From the April 2011 issue of Investment Advisor • Subscribe!

Asset Allocation: April 2011

Behind the Numbers with Sam Stovall

If oil prices don’t go above $150 per barrel, it could be a good year, with mid- to high-single-digit growth in the S&P. Additionally, the Fed could initiate a tightening program, and we expect at least another pullback, if not another correction. We’re going into the third year emphasizing cyclical sectors because those are hurt least by increasing interest rates. Materials may do well, as long as oil prices stay down. We recently downgraded the consumer discretionary sector. That sector is slightly cyclical so we’re not enthusiastic about utilities. Drug pipelines and austerity measures in Europe could be a challenge to health care.

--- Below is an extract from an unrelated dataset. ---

Relaxed structures: Cu2InAlO4

In Cu2InAlO4, every Al atom was replaced by Sc or Ga. Each began in the structure of Cu2InAlO4, and the atoms and the lattice relaxed within its symmetry.

Cu2InScO4 (P2/m), relaxed in LDA (VASP):
{"group": "P2/m", "cell": {"a": 5.601, "b": 3.225, "c": 5.953, "beta": 107.78}, "sites": [["Cu", "1a", 0, 0, 0], ["Cu", "1e", 0.5, 0.5, 0], ["In", "1g", 0.5, 0, 0.5], ["O", "2m", 0.0979, 0, 0.318], ["O", "2n", 0.3864, 0.5, 0.6833], ["Sc", "1f", 0, 0.5, 0.5]]}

Don’t think diversification failed us. Our memories and expectations failed us. In a bear market, there’s no place to hide but cash and Treasury bonds. It doesn’t matter the style, size or region of equity markets, they’ll go into a tailspin. In modern portfolio theory, you want to try to maximize returns and minimize risk, not eliminate risk entirely. Some people were too far out on the risk curve. People forgot that old adage that your stock risk should equal 110 minus your age. Many people did not have time to make up their losses. Always remember that if you have five years or less to retirement, you should focus on return of your money. If you have more than five years, you should focus on return on your money.